Here a cow, there a cow
The first clue that I was outside of Delhi was the appearance of random cows wandering the streets. Hindus believe in the sacredness of cows, and the people let the animals wander pretty much wherever they like. Despite knowing this, it was hard not to do a double take every time I saw one of those holy cows strolling down a busy street.

In the city of Agra, I learned how the wealthy Mughals lived at the Agra Fort. This seemingly never-ending fort is more like a walled city encased in huge ramparts that are visible from all over town.

“The forts that we see in India are fort palaces where the royal families would live,” said Bahal. “This fort had great defenses with a moat that used to have crocodiles. Unfortunately for the rulers, all you had to do was pay someone to open the fort’s front door, and you could easily attack them.”

The 16th-century fort, originally built by Akbar the Great, showed off the Mughal Empire’s wealth with a marble palace, decorative pavilions and a maze of rusty red sandstone rooms. It was easy to imagine the Mughal emperors looking out over the surrounding area with pride from this impressive fort.

At sunrise the next day, I climbed onto a horse-drawn carriage to see the Taj Mahal in the early morning light.
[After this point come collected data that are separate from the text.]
Relaxed surfaces of Mg13Ag12Al4Ge16 (I-43m)

Miller indices refer to the conventional cell with roughly a = 12.2 Å. A slab's termination, or an adsorbate's site, needn't be the most stable one. Unless it was free, the lattice is the bulk crystal's, which may come from another functional.

A (111) slab (36 Ag, 12 Al, 48 Ge and 39 Mg atoms), relaxed in PBEsol with the first 45 atoms held:
135
Lattice="17.3514 0 0 8.6757 15.0267 0 0 0 23.3243" pbc="T T F"
Al 8.676 0.074 10.742
Ag 6.536 3.774 10.744
Ag 10.815 3.774 10.744
Al 4.402 7.476 10.742
Ag 8.676 7.479 10.744
Al 12.949 7.476 10.742
Al 0 0 10.847
Ag 4.338 0 10.768
Ag 13.014 0 10.768
Ag 2.169 3.757 10.768
Ag 15.182 3.757 10.768
Ag 17.351 7.547 10.792
Ag 6.507 11.27 10.768
Ag 10.845 11.27 10.768
Ag 15.212 11.253 10.792
Ag 19.491 11.253 10.792
Ge 17.351 5.032 11.517
Ge 13.033 12.511 11.517
Ge 21.67 12.511 11.517
Ge 15.112 8.725 11.625
Ge 19.591 8.725 11.625
Ge 17.351 12.604 11.625
Ge 2.274 1.313 11.721
Ge 6.402 1.336 11.688
Ge 10.95 1.336 11.688
Ge 15.077 1.313 11.721
Ge 4.358 4.876 11.688
Ge 12.994 4.876 11.688
Ge 8.676 5.009 11.74
Ge 6.632 8.815 11.688
Ge 10.72 8.815 11.688
Ge 8.676 12.401 11.721
Mg 17.351 2.532 12.486
Mg 15.159 6.207 12.544
Mg 19.544 6.207 12.544
Mg 12.955 10.024 12.544
Mg 17.351 10.018 12.539
Mg 21.748 10.024 12.544
Mg 10.868 13.761 12.486
Mg 15.147 13.822 12.544
Mg 19.555 13.822 12.544
Mg 23.834 13.761 12.486
Mg 8.676 2.464 12.582
Mg 6.472 6.281 12.582
Mg 10.88 6.281 12.582
Al 4.313 2.49 7.218
Al 13.039 2.49 7.218
Al 8.676 10.047 7.218
Al 17.351 10.018 7.244
Ge 6.496 3.75 7.412
Ge 10.856 3.75 7.412
Ge 8.676 7.526 7.412
Ag 8.676 2.429 7.621
Ag 6.441 6.299 7.621
Ag 10.91 6.299 7.621
Ge 17.351 7.419 7.694
Ge 15.101 11.317 7.694
Ge 19.602 11.317 7.694
Ge 4.392 0.001 7.779
Ge 12.959 0.001 7.779
Ge 2.197 3.803 7.779
Ge 15.154 3.803 7.779
Ge 6.481 11.222 7.779
Ge 10.871 11.222 7.779
Ge 13.098 7.562 8.195
Ge 21.604 7.562 8.195
Ge 17.351 14.929 8.195
Ge 0 0 8.322
Ag 17.351 2.79 8.609
Ag 11.092 13.632 8.609
Ag 23.611 13.632 8.609
Mg 8.676 5.009 8.911
Ag 15.406 6.124 8.92
Ag 19.296 6.124 8.92
Ag 13.007 10.281 8.92
Ag 21.696 10.281 8.92
Ag 14.952 13.649 8.92
Ag 19.751 13.649 8.92
Mg 2.357 1.361 9.048
Mg 14.994 1.361 9.048
Mg 6.412 1.487 8.987
Mg 10.939 1.487 8.987
Mg 4.494 4.809 8.987
Mg 12.858 4.809 8.987
Mg 6.757 8.73 8.987
Mg 10.594 8.73 8.987
Mg 15.433 8.91 8.987
Mg 19.27 8.91 8.987
Mg 17.351 12.234 8.987
Mg 8.676 12.305 9.048
Ge 4.336 2.503 12.789
Ge 13.015 2.503 12.789
Ge 8.676 10.02 12.789
Ag 1.687 0.974 14.271
Ag 15.665 0.974 14.271
Al 8.676 5.009 14.33
Al 17.351 5.043 14.304
Ag 14.96 8.637 14.327
Ag 19.742 8.637 14.327
Al 13.043 12.505 14.304
Al 21.66 12.505 14.304
Ag 17.351 12.779 14.327
Ag 8.676 13.079 14.271
Ag 7.142 0.946 14.397
Ag 10.209 0.946 14.397
Ag 4.39 5.712 14.397
Ag 12.961 5.712 14.397
Ag 5.924 8.369 14.397
Ag 11.428 8.369 14.397
Mg 6.134 3.542 14.77
Mg 11.217 3.542 14.77
Mg 8.676 7.944 14.77
Mg 4.37 0.473 14.874
Mg 12.981 0.473 14.874
Mg 2.595 3.548 14.874
Mg 14.757 3.548 14.874
Mg 6.9 11.006 14.874
Mg 10.451 11.006 14.874
Ge 17.351 10.018 15.12
Ge 15.265 6.166 15.324
Ge 19.438 6.166 15.324
Ge 12.972 10.137 15.324
Ge 21.731 10.137 15.324
Ge 15.059 13.751 15.324
Ge 19.644 13.751 15.324
Ge 17.351 2.691 15.424
Ge 11.006 13.681 15.424
Ge 23.697 13.681 15.424
Ge 8.676 2.717 15.484
Ge 6.69 6.155 15.484
Ge 10.661 6.155 15.484
Mg 17.351 7.59 15.941
Mg 15.249 11.232 15.941
Mg 19.454 11.232 15.941
Mg 0 0 16.212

I had eagerly anticipated this day since I first learned of my trip to India.

“I assure you that no photographs will do it justice,” said Bahal as we prepared to enter the gates to the Taj Mahal. “The Taj Mahal has to be felt and absorbed. It was built by an emperor who was in love with beauty and art.”

At once daintily graceful and extremely powerful, the Taj Mahal requires time to gaze at its magnificence. I watched in wonder as the morning sunlight brightened the luminescent mausoleum more and more, causing inlaid precious stones to sparkle in a dazzling effect. Eventually, I slowly walked up the lengthy path to the Taj Mahal while admiring the mirror image of the mausoleum reflected in the site’s pool.

The Taj Mahal’s dark interior reminded me of the love story that was responsible for the grand structure. Sha Jahan memorialized his beloved wife with this white marble tomb as an enduring sign of his love that would last long after his death.

That evening, I left the land of the ancient Mughals for the Rajput-ruled city of Jaipur.